How to Build a MarTech Stack to Maximize Your Business’ ROI

MarTech has become an essential component of any digital business strategy, so building a well-rounded MarTech stack is critical to drive ROI.

But with so many tools and platforms available, it can be challenging to determine which ones are best suited for your business.

In this blog post, we’ll take a closer look at what MarTech is, what role it plays in your company, and how you can develop a MarTech stack that works for you.

What Is a MarTech Stack?

The word “MarTech” is a portmanteau of “marketing” and “tech,” and a “MarTech stack” is a collection of marketing technology tools that an organization uses to execute and optimize their marketing campaigns.

This stack is usually comprised of a range of software for different purposes to cover all bases. A MarTech stack is carefully designed to help marketers streamline their workflow, automate repetitive tasks, and run their campaigns more efficiently.

Though MarTech is a huge industry in its own right, and unique tools covering whole new specializations are being developed all the time, most MarTech tools are focused on a few core disciplines:

👉 SEO: Tools used for keyword research, reviewing backlinks and analyzing SERPs, like Semrush.
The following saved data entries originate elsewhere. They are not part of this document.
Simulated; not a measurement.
{"formula": "Sr5Ag3", "space_group": "I4/mcm", "property": "plasma frequency and Fermi velocity", "method": {"name": "r²SCAN", "program": "The DFT code and BoltzTraP2 26.3.1", "known_error": "In our tests on 28 metals, its plasma frequencies missed the measured ones by 13% in the median and were mostly too high, most of all in the magnets Fe and FeSn, at 1.7 and 2.6 times the measured."}, "notes": ["BoltzTraP2 interpolated the bands from 1590 irreducible k-points. The sums over the Fermi surface are at 300 K, without spin–orbit coupling. The plasma frequency is Drude's, unscreened. All electrons are taken to have one mean free path λ, which isn't calculated. Correlations that make electrons heavier are left out."], "values": {"plasma_frequency_eV": 2.37, "rms_fermi_velocity_1e5_m_per_s": 3.54, "resistivity_times_mean_free_path_1e-16_ohm_m2": 33.1, "lowest_plasma_frequency_eV": 2.25, "highest_plasma_frequency_eV": 2.42, "resistivity_times_mean_free_path_along_best_axis_1e-16_ohm_m2": 31.6, "resistivity_times_mean_free_path_along_worst_axis_1e-16_ohm_m2": 36.6}, "structure": {"cell": {"a": 8.423, "c": 16.18}, "sites": [["Sr", "4c", 0, 0, 0], ["Sr", "16l", 0.1712, 0.6712, 0.1435], ["Ag", "4a", 0, 0, 0.25], ["Ag", "8h", 0.3808, 0.8808, 0]], "relaxed_in": "r²SCAN", "starting_structure": "a guess, made by putting other elements into another crystal's structure, and relaxing or resizing it with learned potentials"}, "ground_state": {"method": "r²SCAN", "program": "dft", "energy_above_hull_meV_per_atom": 4, "magnetic_order": "none"}, "notes_on_the_results": {"notes": ["The plasma frequency is 2.42 eV in the ab plane and 2.25 along c, with a root mean square of 2.37. On their own k-mesh, these sums have 0.61 states per eV and atom at the Fermi level.", "The resistivity times λ is 31.6 × 10⁻¹⁶ Ω m² in the ab plane and 36.6 along c, with a harmonic mean of 33.1."]}, "run_times": {"this_property": ["r²SCAN single point with band energies, 12 runs (16 atoms, 75 k-points): from 9 s (bands at 46 k-points) to 71 s (bands at 320 k-points) on 16 vCPUs (AMD EPYC), summing to 9.3 min.", "BoltzTraP2, band interpolation and Boltzmann transport, 6 runs (16 atoms): from 2 s (10 bands, 46 irreducible k-points) to 18 s (10 bands, 1,590 irreducible k-points) on 4 vCPUs (AMD EPYC), summing to 35 s.", "Together these used 2.5 vCPU-hours."]}}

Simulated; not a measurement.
{"formula": "Y2ScRh3", "space_group": "Cmmm", "property": "electric field gradients and quadrupole couplings", "method": {"name": "r²SCAN", "program": "dft", "known_error": "In our tests on 74 crystals, 83 quadrupole couplings of various elements lay typically 10% from the measured ones, and within 25% four times in five, though small ones can be far off."}, "notes": ["The gradients are for atoms at rest. Vzz is the tensor's principal value of largest size. A coupling is the size of eQVzz/h, for the isotope's tabulated quadrupole moment Q (Stone, IAEA, INDC(NDS)-0833, 2021). A site's number counts its element's sites in the structure's order."], "caution": "Some of these results are doubtful; see the notes after them.", "values": {"sites": {"Y": {"Vzz_1e21_V_per_m2": 1.12, "asymmetry": 0.59}, "Sc": {"Vzz_1e21_V_per_m2": 0.8, "asymmetry": 0.64, "Vzz_axis": "along a", "isotope": "45Sc", "quadrupole_coupling_size_MHz": 4.26, "highest_NQR_line_MHz": 0.874}, "Rh1": {"Vzz_1e21_V_per_m2": -3.37, "asymmetry": 0.79}, "Rh2": {"Vzz_1e21_V_per_m2": 1.36, "asymmetry": 0.71}}}, "structure": {"cell": {"a": 4.745, "b": 14.201, "c": 3.35}, "sites": [["Y", "4i", 0, 0.3354, 0], ["Sc", "2a", 0, 0, 0], ["Rh", "2c", 0.5, 0, 0.5], ["Rh", "4j", 0, 0.1589, 0.5]], "relaxed_in": "r²SCAN", "starting_structure": "a calculated one from the Alexandria database"}, "ground_state": {"method": "r²SCAN", "program": "dft", "energy_above_hull_meV_per_atom": 30, "magnetic_order": "none"}, "notes_on_the_results": {"notes": ["At Y, Rh1 and Rh2, a coarser mesh of k-points may change the gradient by up to a quarter, or by 0.04 × 10²¹ V/m² where it is small."]}, "run_times": {"this_property": ["r²SCAN single point with electric field gradients (6 atoms, 3,264 k-points): 13 s on 16 vCPUs (AMD EPYC).", "r²SCAN single point with electric field gradients (6 atoms, 1,650 k-points): 20 s on 4 vCPUs (AMD EPYC).", "Together these used 4.8 vCPU-minutes."]}}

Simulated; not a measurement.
{"formula": "Ba2Sr5B4S13", "space_group": "C2/c", "property": "spin–orbit splittings at the band edges", "method": {"name": "r²SCAN with spin–orbit coupling", "program": "dft", "known_error": "In our tests on 11 semiconductors with no atom heavier than tellurium, r²SCAN's split-off energies were typically 5% under the measured ones (in Carrier and Wei, arXiv:cond-mat/0403409), while its gaps are usually too narrow, and its spin splittings have had only one test against measurement (Sakano et al., arXiv:1205.3005)."}, "notes": ["The bands, and so the gap, were made self-consistent with spin–orbit coupling, with no atom moved.", "The crystal has an inversion, which with time reversal keeps every level twofold, so no band's spins are split.", "Coordinates of k are in the reciprocal axes of the conventional cell.", "The remaining notes are on the crystal's structure and ground state.", "The gap in r²SCAN is typically 20 to 30% too narrow, by our tests."], "values": {"r²SCAN_gap_without_the_coupling_eV": 2.87, "r²SCAN_gap_with_the_coupling_eV": 2.86, "valence_top_at": "near k = (0.15, 0.02, −0.02)", "conduction_bottom_at": "near k = (0.04, 0.04, −0.29)", "valence_spin_splitting_meV": 0, "valence_spin_splitting_coefficient_α_eV_Å": 0, "conduction_spin_splitting_meV": 0, "conduction_spin_splitting_coefficient_α_eV_Å": 0}, "structure": {"cell": {"a": 9.906, "b": 23.454, "c": 9.888, "beta": 90.11}, "sites": [["Ba", "4e", 0, 0.0089, 0.25], ["Ba", "4e", 0, 0.3297, 0.25], ["Sr", "4e", 0, 0.5018, 0.25], ["Sr", "8f", 0.1071, 0.1715, 0.9754], ["Sr", "8f", 0.2259, 0.3273, 0.6432], ["B", "8f", 0.0981, 0.3831, 0.9275], ["B", "8f", 0.1785, 0.1151, 0.6508], ["S", "4e", 0, 0.1997, 0.25], ["S", "8f", 0.0494, 0.4186, 0.5058], ["S", "8f", 0.0947, 0.0777, 0.5141], ["S", "8f", 0.1023, 0.3044, 0.9321], ["S", "8f", 0.1811, 0.194, 0.6486], ["S", "8f", 0.2333, 0.4213, 0.8442], ["S", "8f", 0.2471, 0.0799, 0.7983]], "relaxed_in": "r²SCAN", "starting_structure": "a calculated one from the Materials Project"}, "ground_state": {"method": "r²SCAN", "program": "dft", "energy_above_hull_meV_per_atom": 0, "magnetic_order": "none"}, "notes_on_the_results": {"notes": ["Without the coupling, neither edge is a threefold level that lies clear of the other bands, so no split-off energy is given."]}, "run_times": {"this_property": ["r²SCAN+SOC single point with band energies (48 atoms, 12 k-points, with a search for the band edges over many further k-points): 65 s on 16 vCPUs (AMD EPYC)."]}}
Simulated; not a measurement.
{"formula": "Y2Ti2O7", "space_group": "Fd-3m", "property": "each d shell's own U and V, and the gap and moments with them", "method": {"name": "linear response for U and V in r²SCAN, starting from the crystal as relaxed in r²SCAN", "program": "dft", "settings": {"element": "Ti"}, "run_in": "r²SCAN+U+V", "as_run": ["The DFT code calculated U and V by linear response in r²SCAN, without spin and with no atom moved, and repeated that until they were self-consistent."], "by_quantity": ["band gap: r²SCAN with its own U and V"], "in_general": "U, the repulsion within a d shell, and V, that with the ligands' p shells, come from their occupations' response to shifted levels, self-consistently in r²SCAN, on the ground state's structure and magnetic order. A U belongs to its functional and orbitals, here the 2+ ions'. Gaps missed measured ones by 0.4 eV on average in chlorides, bromides and chalcogenides, and 1 in oxides. MnF₂'s is over 3 eV too narrow. The DFT code calculates the states, their responses and each U and V. Our own scripts take means, gaps and orbitals' shares from its outputs, and the middle of any V that it gives only as a range.", "caveats": ["U and V are calculated, but the orbitals on which they act were chosen here partly for giving gaps nearer to some measured ones, perhaps including this crystal's."]}, "notes": ["The DFT code calculated U and V by linear response in r²SCAN, without spin and with no atom moved, and repeated that until they were self-consistent."], "values": {"mean_U_by_linear_response_in_r²SCAN_in_eV": 6.14, "mean_V_to_the_ligands_by_linear_response_in_r²SCAN_in_eV": 1.32, "band_gap_by_r²SCAN+U+V_in_eV": 4.68, "band_gap_by_r²SCAN+U_with_its_own_U_and_no_V_in_eV": 4.28, "largest_moment_of_an_atom_by_r²SCAN+U+V_in_μB": 0}, "structure": {"origin_choice": 2, "cell": {"a": 10.095}, "sites": [["Y", "16c", 0, 0, 0], ["Ti", "16d", 0.5, 0.5, 0.5], ["O", "8a", 0.125, 0.125, 0.125], ["O", "48f", 0.4204, 0.125, 0.125]], "relaxed_in": "r²SCAN", "starting_structure": "a measured one from the Crystallography Open Database"}, "notes_on_the_results": {"notes": ["U: Ti 6.14 and Y 2.93 eV. V: Ti–O 1.32 eV at 1.96 Å; Y–O 0.97 eV at 2.19 Å and 0.78 eV at 2.48 Å.", "Raising the d levels of one Ti atom drives electrons out of its shell at 0.278 per eV with the potential held, and at 0.113 once the other electrons have responded. U is roughly the difference of those two rates' reciprocals.", "Occupations of the natural d orbitals, out of 1: Ti, 1.82 electrons, 0.29 × 2, 0.12 × 2, 0.10 of each spin; Y, 1.17 electrons, 0.18, 0.13 × 2, 0.07 × 2 of each spin.", "Band gap: U and V give 4.68 eV, the same U alone gives 4.28 eV, and plain r²SCAN gives 3.27 eV.", "Within 0.3 eV of the k-mesh's band edges, the valence band is 98% O p, and the conduction band 93% Ti d. Here d is counted on the 2+ ions' orbitals."]}, "run_times": {"this_calculation": ["r²SCAN+U+V self-consistent Hubbard parameters by DFPT with ground states and bands (22 atoms, 2×2×2 k-mesh, 4-point q-mesh): 1.9 min on 16 vCPUs (AMD EPYC)."]}}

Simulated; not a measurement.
{"formula": "La2Pd4GaSi3", "space_group": "P-4m2", "property": "surface energy and work function", "of": {"face": "(0 0 1)", "terminations": ["half a plane of La, with Si at 1.28 Å beneath it as cut", "half a plane of La, with Pd at 1.18 Å beneath it as cut"]}, "method": {"name": "r²SCAN on a slab", "program": "dft", "known_error": "In our r²SCAN tests, work functions were 0.2 eV too low on average and up to 0.7 (37 faces of 16 crystals), and five elements' mean surface energies within 21% of measurement; compounds' are untested."}, "notes": ["The surface stress is rough: in our test on one face of a metal, it went from 0.8 to 1.9 N/m with the mesh and the thickness.", "The cut leaves half of one plane on each side, and a face that ends in a whole plane can have very different values.", "The cut breaks 21.6 La–Pd (3.27 to 3.32 Å), 16.2 La–Si (3.29 to 3.30 Å), 5.4 La–Ga (3.29 Å) and 5.4 Pd–Si (2.46 Å) bonds per nm², for the two new faces together.", "The slab's two sides differ, so its energy and stress are their means, and any pair of numbers is in the order of the terminations.", "The slab is bare and stoichiometric. A learned potential (PET-OMat) chose its cut and starting positions, from which r²SCAN relaxed it, with its middle held. A reconstruction may have been missed, and no other thickness was tried."], "structure": {"cell": {"a": 4.308, "c": 10.036}, "sites": [["La", "2g", 0, 0.5, 0.2523], ["Pd", "1a", 0, 0, 0], ["Pd", "1b", 0.5, 0.5, 0], ["Pd", "2g", 0, 0.5, 0.6303], ["Ga", "1c", 0.5, 0.5, 0.5], ["Si", "1d", 0, 0, 0.5], ["Si", "2g", 0, 0.5, 0.875]], "relaxed_in": "r²SCAN", "starting_structure": "a calculated one from the Alexandria database", "slab": {"atoms": 40, "thickness_A": 20.1, "surface_cell": {"a": 6.09, "b": 6.09, "gamma": 90.0}}}, "values": {"mean_surface_energy_J_per_m2": 1.53, "work_function_eV": [2.01, 2.18], "mean_tensile_surface_stress_averaged_over_directions_N_per_m": 0.7, "outer_atoms_move_out_from_slab_middle_A": [{"La": -0.34}, {"La": -0.36}]}, "ground_state": {"method": "r²SCAN", "program": "dft", "energy_above_hull_meV_per_atom": 9, "magnetic_order": "none"}, "notes_on_the_results": {"notes": ["Another cut of this face gives 1.55 J/m², as the mean of its two sides."]}, "run_times": {"this_property": ["The learned potential PET-OMat, first guess at the structure, which DFT may not use (10 atoms): 8 s on 4 vCPUs (AMD EPYC).", "The learned potential PET-OMat, screening and relaxations of candidate slabs, 3 runs (at most 112 atoms): from 28 s (1 face) to 2.9 min (13 faces) on 16 vCPUs, summing to 4.3 min.", "r²SCAN relaxation in a fixed cell, 4 runs (cell with vacuum): from 35 s (20 atoms, 81 k-points, 5 steps) to 2.1 min (40 atoms, 24 k-points, 6 steps) on 16 vCPUs, summing to 4.5 min.", "r²SCAN single point, 8 runs: from 14 s (10 atoms, 1,183 k-points) to 76 s (40 atoms, 81 k-points, cell with vacuum) on 16 vCPUs, summing to 6.5 min.", "Together these used 4.1 vCPU-hours.", "These runs were for 4 cuts of its faces together."]}}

Take a look our our ‘Semrush review’ for a deeper dive into this tool.

👉 Social media marketing: Post scheduling and engagement analysis tools that help brands consolidate the running of several social media accounts.

👉 Advertising: PPC dashboards and programmatic advertising platforms like Mediasmart.

👉 Content marketing: Standard CMSs and optimization or analysis tools that work together.

👉Sales: Scalable sales solutions like Sopro to provide valuable insights about your target audience and help produce qualified leads that are engaged and ready to take action.

👉 Project management: Though not strictly MarTech tools, project management platforms like Clickup can have a profound impact on the efficacy of your marketing team.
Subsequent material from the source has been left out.